__What to work on__
Exactly reproduce the lines from the top of the entries below through the line containing "5. scheelite-type CaMoO4: PET-OMAD-S", with both ends included.

__Given records__
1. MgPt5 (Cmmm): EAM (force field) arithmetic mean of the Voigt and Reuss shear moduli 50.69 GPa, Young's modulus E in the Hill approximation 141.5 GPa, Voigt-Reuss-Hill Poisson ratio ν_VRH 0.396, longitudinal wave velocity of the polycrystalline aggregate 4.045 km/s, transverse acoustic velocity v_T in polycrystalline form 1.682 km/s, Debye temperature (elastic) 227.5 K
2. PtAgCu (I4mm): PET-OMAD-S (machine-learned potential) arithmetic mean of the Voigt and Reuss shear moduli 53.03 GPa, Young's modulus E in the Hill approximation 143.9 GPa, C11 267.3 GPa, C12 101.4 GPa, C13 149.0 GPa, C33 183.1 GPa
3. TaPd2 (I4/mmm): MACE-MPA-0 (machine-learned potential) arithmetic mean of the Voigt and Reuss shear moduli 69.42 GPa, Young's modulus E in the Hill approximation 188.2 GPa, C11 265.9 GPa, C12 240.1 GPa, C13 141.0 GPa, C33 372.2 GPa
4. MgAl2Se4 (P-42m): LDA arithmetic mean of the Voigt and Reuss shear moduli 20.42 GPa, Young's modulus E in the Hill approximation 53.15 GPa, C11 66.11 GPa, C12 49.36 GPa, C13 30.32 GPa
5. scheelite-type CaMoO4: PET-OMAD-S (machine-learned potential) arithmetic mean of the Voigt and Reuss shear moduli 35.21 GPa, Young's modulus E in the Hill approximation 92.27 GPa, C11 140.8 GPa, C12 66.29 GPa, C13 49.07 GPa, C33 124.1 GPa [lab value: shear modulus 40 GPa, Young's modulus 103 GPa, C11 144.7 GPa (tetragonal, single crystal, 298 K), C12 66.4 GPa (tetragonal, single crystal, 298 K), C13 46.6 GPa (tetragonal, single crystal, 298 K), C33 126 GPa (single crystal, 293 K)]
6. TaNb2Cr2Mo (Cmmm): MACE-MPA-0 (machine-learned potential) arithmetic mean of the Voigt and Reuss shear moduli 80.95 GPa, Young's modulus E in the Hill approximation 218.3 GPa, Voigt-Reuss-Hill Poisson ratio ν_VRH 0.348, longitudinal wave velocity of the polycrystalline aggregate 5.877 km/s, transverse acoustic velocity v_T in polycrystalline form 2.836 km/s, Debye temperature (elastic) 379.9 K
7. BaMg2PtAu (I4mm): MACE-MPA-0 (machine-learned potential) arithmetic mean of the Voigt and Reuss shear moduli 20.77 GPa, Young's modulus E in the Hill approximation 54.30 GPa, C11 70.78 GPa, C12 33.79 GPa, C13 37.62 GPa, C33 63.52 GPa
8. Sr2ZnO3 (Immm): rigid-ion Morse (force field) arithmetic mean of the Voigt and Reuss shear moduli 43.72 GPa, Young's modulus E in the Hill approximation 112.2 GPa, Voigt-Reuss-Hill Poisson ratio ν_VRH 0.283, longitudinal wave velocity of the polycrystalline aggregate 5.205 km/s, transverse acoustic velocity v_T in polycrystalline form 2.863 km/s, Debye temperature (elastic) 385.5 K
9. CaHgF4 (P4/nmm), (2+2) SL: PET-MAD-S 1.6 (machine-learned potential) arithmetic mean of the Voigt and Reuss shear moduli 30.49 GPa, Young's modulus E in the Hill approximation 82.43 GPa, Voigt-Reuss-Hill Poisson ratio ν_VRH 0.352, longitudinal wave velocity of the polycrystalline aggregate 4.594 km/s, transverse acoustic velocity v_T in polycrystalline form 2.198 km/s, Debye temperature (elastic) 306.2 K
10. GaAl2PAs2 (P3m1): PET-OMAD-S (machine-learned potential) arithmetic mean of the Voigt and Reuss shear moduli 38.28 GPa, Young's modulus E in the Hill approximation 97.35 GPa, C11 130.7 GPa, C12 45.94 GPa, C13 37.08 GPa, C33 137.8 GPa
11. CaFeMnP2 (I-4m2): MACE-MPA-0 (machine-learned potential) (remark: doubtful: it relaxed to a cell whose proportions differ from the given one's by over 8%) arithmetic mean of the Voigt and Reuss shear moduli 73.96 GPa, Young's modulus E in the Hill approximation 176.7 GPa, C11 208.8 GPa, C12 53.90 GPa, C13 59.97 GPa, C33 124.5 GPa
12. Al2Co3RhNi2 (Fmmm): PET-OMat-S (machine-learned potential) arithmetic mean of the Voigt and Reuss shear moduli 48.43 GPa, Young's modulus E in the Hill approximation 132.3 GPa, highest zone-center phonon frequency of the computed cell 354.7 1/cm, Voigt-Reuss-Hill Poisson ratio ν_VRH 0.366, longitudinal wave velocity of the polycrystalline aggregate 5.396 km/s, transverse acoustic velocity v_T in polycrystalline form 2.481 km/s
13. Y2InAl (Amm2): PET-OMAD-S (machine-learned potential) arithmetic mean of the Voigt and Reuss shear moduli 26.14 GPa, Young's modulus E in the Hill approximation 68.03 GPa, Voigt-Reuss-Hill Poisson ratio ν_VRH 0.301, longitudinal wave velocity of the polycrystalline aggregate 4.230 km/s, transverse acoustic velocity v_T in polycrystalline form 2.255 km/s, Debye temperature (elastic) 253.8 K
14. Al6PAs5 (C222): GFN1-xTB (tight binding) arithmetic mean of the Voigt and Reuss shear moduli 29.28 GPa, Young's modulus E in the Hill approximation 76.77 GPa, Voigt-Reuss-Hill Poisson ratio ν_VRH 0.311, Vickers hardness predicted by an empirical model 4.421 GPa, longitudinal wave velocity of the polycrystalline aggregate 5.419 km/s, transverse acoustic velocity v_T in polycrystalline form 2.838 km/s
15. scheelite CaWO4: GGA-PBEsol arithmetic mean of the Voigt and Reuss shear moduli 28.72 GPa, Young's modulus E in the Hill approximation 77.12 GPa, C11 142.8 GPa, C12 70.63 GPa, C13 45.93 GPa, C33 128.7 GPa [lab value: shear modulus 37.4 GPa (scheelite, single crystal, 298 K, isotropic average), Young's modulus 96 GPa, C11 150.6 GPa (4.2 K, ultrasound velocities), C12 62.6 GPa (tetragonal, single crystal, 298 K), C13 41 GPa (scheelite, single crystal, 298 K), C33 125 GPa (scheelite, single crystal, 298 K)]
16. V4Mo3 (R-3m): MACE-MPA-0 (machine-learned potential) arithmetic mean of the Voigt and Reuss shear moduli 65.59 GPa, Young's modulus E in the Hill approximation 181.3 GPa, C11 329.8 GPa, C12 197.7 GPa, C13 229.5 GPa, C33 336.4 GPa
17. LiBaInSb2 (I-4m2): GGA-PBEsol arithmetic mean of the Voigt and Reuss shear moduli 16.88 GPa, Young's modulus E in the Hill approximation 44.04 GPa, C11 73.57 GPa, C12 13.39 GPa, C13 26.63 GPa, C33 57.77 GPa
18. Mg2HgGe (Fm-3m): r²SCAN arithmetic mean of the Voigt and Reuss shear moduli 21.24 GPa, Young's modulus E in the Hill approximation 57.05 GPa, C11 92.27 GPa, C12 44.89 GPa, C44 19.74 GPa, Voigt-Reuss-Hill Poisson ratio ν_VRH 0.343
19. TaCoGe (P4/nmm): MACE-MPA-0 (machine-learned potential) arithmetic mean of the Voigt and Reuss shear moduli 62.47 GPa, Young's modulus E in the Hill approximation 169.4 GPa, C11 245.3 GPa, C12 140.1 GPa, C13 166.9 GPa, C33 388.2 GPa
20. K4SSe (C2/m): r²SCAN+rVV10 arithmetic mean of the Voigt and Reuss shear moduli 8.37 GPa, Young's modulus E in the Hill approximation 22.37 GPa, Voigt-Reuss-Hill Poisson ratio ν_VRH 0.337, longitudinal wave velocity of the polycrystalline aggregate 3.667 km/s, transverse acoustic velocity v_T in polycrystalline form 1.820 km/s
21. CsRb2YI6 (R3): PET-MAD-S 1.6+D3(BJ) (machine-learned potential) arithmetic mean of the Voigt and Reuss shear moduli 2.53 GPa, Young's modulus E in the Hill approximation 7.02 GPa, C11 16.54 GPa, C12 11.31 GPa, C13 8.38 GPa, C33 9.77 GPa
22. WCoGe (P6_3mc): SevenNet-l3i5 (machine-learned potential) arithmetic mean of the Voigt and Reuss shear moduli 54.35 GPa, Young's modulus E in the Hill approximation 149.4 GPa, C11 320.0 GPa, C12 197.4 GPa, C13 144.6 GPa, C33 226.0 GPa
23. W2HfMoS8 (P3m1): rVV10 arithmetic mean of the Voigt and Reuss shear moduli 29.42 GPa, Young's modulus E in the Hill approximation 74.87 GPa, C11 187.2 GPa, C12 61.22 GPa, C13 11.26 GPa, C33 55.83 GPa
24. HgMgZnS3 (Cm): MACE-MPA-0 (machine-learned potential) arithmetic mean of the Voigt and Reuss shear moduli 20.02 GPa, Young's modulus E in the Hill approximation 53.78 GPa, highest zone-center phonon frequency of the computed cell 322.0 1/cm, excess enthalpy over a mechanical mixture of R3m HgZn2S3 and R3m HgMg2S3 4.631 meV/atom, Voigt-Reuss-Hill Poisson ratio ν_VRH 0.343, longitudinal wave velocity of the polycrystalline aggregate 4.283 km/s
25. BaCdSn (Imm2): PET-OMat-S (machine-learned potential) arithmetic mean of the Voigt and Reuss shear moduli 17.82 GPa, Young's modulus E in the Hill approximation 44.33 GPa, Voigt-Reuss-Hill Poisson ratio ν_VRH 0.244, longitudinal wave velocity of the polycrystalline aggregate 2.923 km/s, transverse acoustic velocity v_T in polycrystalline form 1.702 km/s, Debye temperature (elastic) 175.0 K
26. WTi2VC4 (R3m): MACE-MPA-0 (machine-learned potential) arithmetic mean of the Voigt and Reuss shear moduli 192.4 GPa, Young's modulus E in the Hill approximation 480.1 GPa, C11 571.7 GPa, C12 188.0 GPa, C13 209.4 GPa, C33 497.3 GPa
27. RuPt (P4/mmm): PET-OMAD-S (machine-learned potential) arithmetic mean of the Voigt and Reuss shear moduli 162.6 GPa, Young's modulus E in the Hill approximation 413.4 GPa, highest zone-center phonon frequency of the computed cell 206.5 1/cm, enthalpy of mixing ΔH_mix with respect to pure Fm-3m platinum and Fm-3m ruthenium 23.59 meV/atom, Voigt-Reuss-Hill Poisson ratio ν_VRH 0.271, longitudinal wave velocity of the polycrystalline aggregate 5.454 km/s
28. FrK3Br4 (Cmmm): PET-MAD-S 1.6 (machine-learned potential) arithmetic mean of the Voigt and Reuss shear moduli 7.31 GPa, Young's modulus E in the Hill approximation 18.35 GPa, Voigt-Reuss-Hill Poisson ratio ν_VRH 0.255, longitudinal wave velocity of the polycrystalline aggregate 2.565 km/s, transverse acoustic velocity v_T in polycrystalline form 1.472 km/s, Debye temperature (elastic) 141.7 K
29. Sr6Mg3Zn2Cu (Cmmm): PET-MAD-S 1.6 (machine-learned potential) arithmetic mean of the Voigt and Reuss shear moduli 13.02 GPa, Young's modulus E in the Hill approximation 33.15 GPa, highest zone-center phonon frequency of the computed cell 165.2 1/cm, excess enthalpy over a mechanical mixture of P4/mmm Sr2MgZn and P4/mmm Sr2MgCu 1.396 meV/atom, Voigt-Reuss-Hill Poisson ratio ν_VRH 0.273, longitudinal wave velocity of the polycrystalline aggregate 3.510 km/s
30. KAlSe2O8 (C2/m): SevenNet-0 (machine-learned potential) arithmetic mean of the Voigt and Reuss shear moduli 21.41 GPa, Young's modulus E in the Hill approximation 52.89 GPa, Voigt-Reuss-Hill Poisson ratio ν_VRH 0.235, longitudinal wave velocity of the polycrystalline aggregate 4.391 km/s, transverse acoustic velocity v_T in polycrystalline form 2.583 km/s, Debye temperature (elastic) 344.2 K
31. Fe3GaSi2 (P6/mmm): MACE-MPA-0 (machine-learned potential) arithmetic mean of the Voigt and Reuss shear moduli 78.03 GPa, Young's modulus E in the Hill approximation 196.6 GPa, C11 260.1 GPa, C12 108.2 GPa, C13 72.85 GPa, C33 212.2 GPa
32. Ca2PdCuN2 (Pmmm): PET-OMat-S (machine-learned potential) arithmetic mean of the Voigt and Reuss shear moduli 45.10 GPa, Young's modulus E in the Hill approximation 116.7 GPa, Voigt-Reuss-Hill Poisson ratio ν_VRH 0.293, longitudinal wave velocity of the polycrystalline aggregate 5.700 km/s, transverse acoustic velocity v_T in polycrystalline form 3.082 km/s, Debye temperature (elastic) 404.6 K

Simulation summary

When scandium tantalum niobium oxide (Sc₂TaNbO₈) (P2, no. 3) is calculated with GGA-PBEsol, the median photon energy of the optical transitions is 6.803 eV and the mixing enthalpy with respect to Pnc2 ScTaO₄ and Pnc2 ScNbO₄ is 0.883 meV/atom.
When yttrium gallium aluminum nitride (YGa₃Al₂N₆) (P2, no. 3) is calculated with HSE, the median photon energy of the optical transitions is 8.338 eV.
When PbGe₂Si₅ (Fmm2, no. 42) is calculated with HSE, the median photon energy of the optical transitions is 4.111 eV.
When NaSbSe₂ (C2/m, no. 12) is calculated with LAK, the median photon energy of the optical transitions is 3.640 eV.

__Written answer__
1. MgPt5 (Cmmm): EAM (force field) arithmetic mean of the Voigt and Reuss shear moduli 50.69 GPa, Young's modulus E in the Hill approximation 141.5 GPa, Voigt-Reuss-Hill Poisson ratio ν_VRH 0.396, longitudinal wave velocity of the polycrystalline aggregate 4.045 km/s, transverse acoustic velocity v_T in polycrystalline form 1.682 km/s, Debye temperature (elastic) 227.5 K
2. PtAgCu (I4mm): PET-OMAD-S (machine-learned potential) arithmetic mean of the Voigt and Reuss shear moduli 53.03 GPa, Young's modulus E in the Hill approximation 143.9 GPa, C11 267.3 GPa, C12 101.4 GPa, C13 149.0 GPa, C33 183.1 GPa
3. TaPd2 (I4/mmm): MACE-MPA-0 (machine-learned potential) arithmetic mean of the Voigt and Reuss shear moduli 69.42 GPa, Young's modulus E in the Hill approximation 188.2 GPa, C11 265.9 GPa, C12 240.1 GPa, C13 141.0 GPa, C33 372.2 GPa
4. MgAl2Se4 (P-42m): LDA arithmetic mean of the Voigt and Reuss shear moduli 20.42 GPa, Young's modulus E in the Hill approximation 53.15 GPa, C11 66.11 GPa, C12 49.36 GPa, C13 30.32 GPa
5. scheelite-type CaMoO4: PET-OMAD-S (machine-learned potential) arithmetic mean of the Voigt and Reuss shear moduli 35.21 GPa, Young's modulus E in the Hill approximation 92.27 GPa, C11 140.8 GPa, C12 66.29 GPa, C13 49.07 GPa, C33 124.1 GPa [lab value: shear modulus 40 GPa, Young's modulus 103 GPa, C11 144.7 GPa (tetragonal, single crystal, 298 K), C12 66.4 GPa (tetragonal, single crystal, 298 K), C13 46.6 GPa (tetragonal, single crystal, 298 K), C33 126 GPa (single crystal, 293 K)]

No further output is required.